### Requirement
Each line with the string "bulk" is to be copied from the records below.

>>>>>

According to optB86b-vdW, WPtRh [I4mm] (remark: doubtful) has an ω_p ∥ c of 3.625 eV. At the PBEsol level, WCu5 [P-62m] (on the lattice of WRu5) (remark: doubtful) shows an ω_p ∥ c of 2.859 eV. According to r2SCAN, TiP (titanium phosphide) [R3m] (remark: doubtful) has an ω_p ∥ c of 1.478 eV and a (ρλ)_c of 59.74 10⁻¹⁶ Ω m². At the PBEsol level, In2GaTe3 [P-3m1] (+2% biaxial strain in the (0001) plane, other dimensions held) (remark: doubtful) shows an ω_p ∥ c of 5.393 eV and an energy relative to the unstrained structure of 7.067 meV per atom. According to PBEsol, ScSb (scandium antimonide) [P63/mmc] (remark: doubtful) has an ω_p ∥ c of 2.280 eV. According to r2SCAN+rVV10, PdCoO2 delafossite (at 2.5 GPa) (remark: doubtful) has an ω_p ∥ c of 0.248 eV. As measured, PdCoO2 (R-3m) has a plasma energy of 0.285 eV (along c, at room temperature, from a fit to reflectance spectra, on a single crystal). At the r2SCAN level, SrAl2H2 [P-3m1] (on the lattice of SrGa2H2) (remark: doubtful) shows an ω_p ∥ c of 1.627 eV and a (ρλ)_c of 105.4 10⁻¹⁶ Ω m². At the PBEsol level, Hf2CS [R-3m] (remark: doubtful) shows an ω_p ∥ c of 1.734 eV, a direction-averaged resistivity scaling figure of merit (ρ_0λ) of 20.76 10⁻¹⁶ Ω m² and a (ρλ)_c of 60.66 10⁻¹⁶ Ω m². At the r2SCAN level, Ba2CuZnSn2 [P-6m2] (remark: doubtful) shows an ω_p ∥ c of 0.313 eV and a (ρλ)_c of 2309 10⁻¹⁶ Ω m². According to r2SCAN, Sc3C2 [P-3m1] (remark: doubtful) has an ω_p ∥ c of 0.323 eV and a (ρλ)_c of 1106 10⁻¹⁶ Ω m². According to PBEsol, La3Ge [I4/mmm] (remark: doubtful) has an ω_p ∥ c of 4.741 eV. At the PBEsol level, SrCaSi4 [P-3m1] (remark: doubtful) shows an ω_p ∥ c of 2.673 eV. According to PBEsol, La2LiCuSi2 [P-6m2] (remark: doubtful: two programs disagree under PBEsol) has an ω_p ∥ c of 1.387 eV and a (ρλ)_c of 91.36 10⁻¹⁶ Ω m². At the PBEsol level, Sr3CaMg2 [P4/mmm] (on the lattice of Ba3CaMg2) (remark: doubtful) shows an ω_p ∥ c of 2.969 eV. At the PBEsol level, HfTiSn2 [P4/mmm] (remark: doubtful) shows an ω_p ∥ c of 4.248 eV. At the r2SCAN level, Ba2SrCa [P4mm] (remark: doubtful) shows an ω_p ∥ c of 1.529 eV.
## CoSn2 (space group Fm-3m)
r²SCAN results
density of electronic states g(E) within roughly 0.4 eV on either side of the Fermi level: 0.612 states/eV per atom

## ordered Ga0.8Al0.2N (space group I-4)
HSE results
mass per unit volume: 5.589 g cm⁻³
average nearest-neighbor distance: 1.916 angstrom
lattice parameter along the a axis: 7.068 angstrom
c: 4.471 angstrom
average distance from the N site to its 4 nearest neighbors: 1.936 angstrom

## Zn4Te3O (space group P-43m)
r²SCAN results
remark: without LO-TO splitting
highest phonon wavenumber at q = 0 (without LO–TO splitting): 335 1/cm

## Hg4CdMgTe6 (space group P3m1)
optB88-vdW results
theoretical bandgap: 0.0 eV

Computed values

Ta₃Nb₂Ru (Imma, orthorhombic) | DFT-r2SCAN | K_0: 215 GPa
MgFe₇Co₂₄ (Pm-3m, cubic) | DFT-r2SCAN | K_0: 189 GPa
Ti₅N₂ (C2/c, monoclinic) | DFT (LDA) | K_0: 194 GPa
Mo₃Cr₃C (Fd-3m, cubic) | DFT-PBEsol | K_0: 298 GPa
FeO (I4/mmm) | r2SCAN+U | K_0: 160 GPa [experiment: FeO (Fm-3m): bulk modulus 146 GPa (298 K, isothermal, Birch-Murnaghan fit, static compression)]
CaLaFeWO6 (P1) | r2SCAN+U | K_0: 152 GPa
AlC4N2H4Br3 (C2/c) | r2SCAN+D4 | K_0: 14 GPa
NaIrO₃ (Cmcm, orthorhombic) | DFT-PBEsol | K_0: 105 GPa
rock-salt NaF (Fm-3m) | r2SCAN+rVV10 | K_0: 57 GPa [experiment: bulk modulus 48.5 GPa (single crystal, 300 K, from measured single-crystal elastic constants)]
TiBi₂ (I4/mcm, tetragonal) | DFT-r2SCAN | K_0: 72 GPa
Ca2CuGa (P21/m) | r2SCAN+rVV10 | K_0: 41 GPa
Mn₂FeAl₃ (P4/mmm, tetragonal) | DFT-r2SCAN | K_0: 119 GPa
CaPt₄Si₂ (P4₂/mnm, tetragonal) | DFT-r2SCAN | K_0: 183 GPa
BiVO4 (Pbcn) | r2SCAN+rVV10 | K_0: 100 GPa [experiment: BiVO4 (C2/c): bulk modulus 150 GPa]
Zn2GeSe4 (I-42m) | DFT-r2SCAN | K_0: 41 GPa
CuFe2V3O12 (P-1) | r2SCAN+U | K_0: 102 GPa
NbMo (Cmmm) | DFT-r2SCAN | K_0: 225 GPa
TiMn₈Ni₉Al₁₈ (C2/m, monoclinic) | DFT-r2SCAN | K_0: 123 GPa
V₃GaN (Cmcm, orthorhombic) | DFT-r2SCAN | K_0: 155 GPa
Sc2SiSe (I41/amd) | DFT-r2SCAN | K_0: 82 GPa
WB₂₆N₂₇ (Cm, monoclinic) | r2SCAN+rVV10 | K_0: 138 GPa
Li₃MnO₃ (P4₂/mnm, tetragonal) | DFT-r2SCAN | K_0: 87 GPa
Zr₆N₅ (C2/m, monoclinic) | DFT-r2SCAN | K_0: 231 GPa
MoCd₈Zn₇Si₁₆P₃₂ (I-4, tetragonal) | DFT-r2SCAN | K_0: 88 GPa
K₂PbIn₂O₆ (Cmcm, orthorhombic) | DFT-r2SCAN | K_0: 76 GPa
Nb2S3 (P21/m) | r2SCAN+rVV10 | K_0: 94 GPa
Sc5S2 (C2/c) | DFT-r2SCAN | K_0: 76 GPa
GdBiV₂O₈ (I-4m2, tetragonal) | r2SCAN+U | K_0: 129 GPa
Li₂CaGeO₄ (I-42m, tetragonal) | r2SCAN+rVV10 | K_0: 98 GPa
Fe₇PdSe₁₆ (R-3, rhombohedral) | DFT-r2SCAN | K_0: 108 GPa
RbAgSn₃ (I4mm, tetragonal) | r2SCAN+rVV10 | K_0: 43 GPa
Tl₄SnTe₃ (I4/mcm, tetragonal) | r2SCAN+rVV10 | K_0: 34 GPa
First-principles data

Mn2CuGaN (P4/mmm) was studied in DFT-PBEsol (remark: not the ground state), where its magnetization M equals 0.7 μB per atom. Experimentally, CoPd (alloy, Fm-3m) at ambient pressure has a saturation moment per atom of 1.165 μB (magnetic induction). Within DFT (LDA), CoPd (R3̄m) (under 9 GPa) is found to have a magnetization M of 1.1 μB per atom. Within LDA (VWN), Fe₂IrZn (Cmmm) (parallel spins) is found to have a magnetization M of 1.2 μB per atom. CsTiI₃ (P6₃/mmc) (-1% equibiaxial strain in (101̄0)) was studied in hybrid DFT (HSE06), where its magnetization M equals 0.4 μB per atom. Within DFT-PBEsol, Fe₂TlTe₃ (Cmcm) is found to have a magnetization M of 0.6 μB per atom. V₂CrRh₅ (Amm2) (Amm2 atomic arrangement with 100% mixed pairs) was studied in DFT-PBEsol (remark: not the ground state), where its magnetization M equals 0.2 μB per atom. Ag₂CoNiAl₄ (P4mm) was studied in DFT (r2SCAN), where its magnetization M equals 0.1 μB per atom. Within BEEF-vdW, CrAu₅ (C2/m) (ε = +2% along [001], all other strain components zero) is found to have a magnetization M of 0.0 μB per atom. Within TM, IrNiPd₄ (Amm2) (+1.5% equibiaxial strain in (001)) is found to have a magnetization M of 0.4 μB per atom. Co₂NiCu₃Sn₂ (Pm) (-1% [001] uniaxial strain) was studied in DFT (r2SCAN), where its magnetization M equals 0.4 μB per atom. Within DFT-PBEsol, Fe₂Pd₅ (C2/c) (ε = -2.4% along [010], all other strain components zero) is found to have a magnetization M of 1.1 μB per atom. Sr₂CuN₂O₈ (C2/m) was studied in PBEsol0, where its magnetization M equals 0.1 μB per atom. Within DFT-PBEsol, FeCoNi₃ (R3m) (under 8 GPa) is found to have a magnetization M of 1.2 μB per atom. Fe₇Co₃PdNi₃ (P4mm) (under +3.6% shear between [001] and [100]) was studied in DFT (r2SCAN), where its magnetization M equals 2.0 μB per atom. spinel Ni₂GeO₄ was studied in PBEsol+U, where its magnetization M equals 0.6 μB per atom. In the lab, unstrained Fe2CoGe (F-43m) shows a saturation moment per atom of 1.35 μB (polycrystal, 5 K, SQUID magnetometry at 5 T). Within MS-B86bl, inverse Heusler Fe₂CoGe (-1% equibiaxial strain in (110)) is found to have a magnetization M of 1.3 μB per atom. Within DFT (r2SCAN), RuCo₃Ni₃ (R3m) (+0.75% equibiaxial strain in (0001)) is found to have a magnetization M of 1.2 μB per atom. MnFe₃Ni₁₂ (P4/mmm) was studied in DFT (r2SCAN), where its magnetization M equals 1.3 μB per atom. Within AM05, Ti₅Mo₄Co (P4/mmm) is found to have a magnetization M of 0.0 μB per atom. Within EV93, Y2Mn3FeSi4 (P-4m2) is found to have a magnetization M of 0.6 μB per atom. Ca₂IrBiO₆ (P1̄) (lattice parameters set to Sr₂IrBiO₆ values) was studied in DFT-PBEsol, where its magnetization M equals 0.1 μB per atom. Rh₃Cu₂Ag₂ (Cmcm) was studied in r2SCAN+D3(BJ)-ATM, where its magnetization M equals 0.1 μB per atom. UPd₂Ge₂ (I4/mmm) was studied in DFT-PBEsol, where its magnetization M equals 0.0 μB per atom. HfCo₄Ge₃ (I4/mmm) was studied in AM05, where its magnetization M equals 0.2 μB per atom.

<<<<<

### Answer box
FeO (I4/mmm) | r2SCAN+U | K_0: 160 GPa [experiment: FeO (Fm-3m): bulk modulus 146 GPa (298 K, isothermal, Birch-Murnaghan fit, static compression)]
rock-salt NaF (Fm-3m) | r2SCAN+rVV10 | K_0: 57 GPa [experiment: bulk modulus 48.5 GPa (single crystal, 300 K, from measured single-crystal elastic constants)]
BiVO4 (Pbcn) | r2SCAN+rVV10 | K_0: 100 GPa [experiment: BiVO4 (C2/c): bulk modulus 150 GPa]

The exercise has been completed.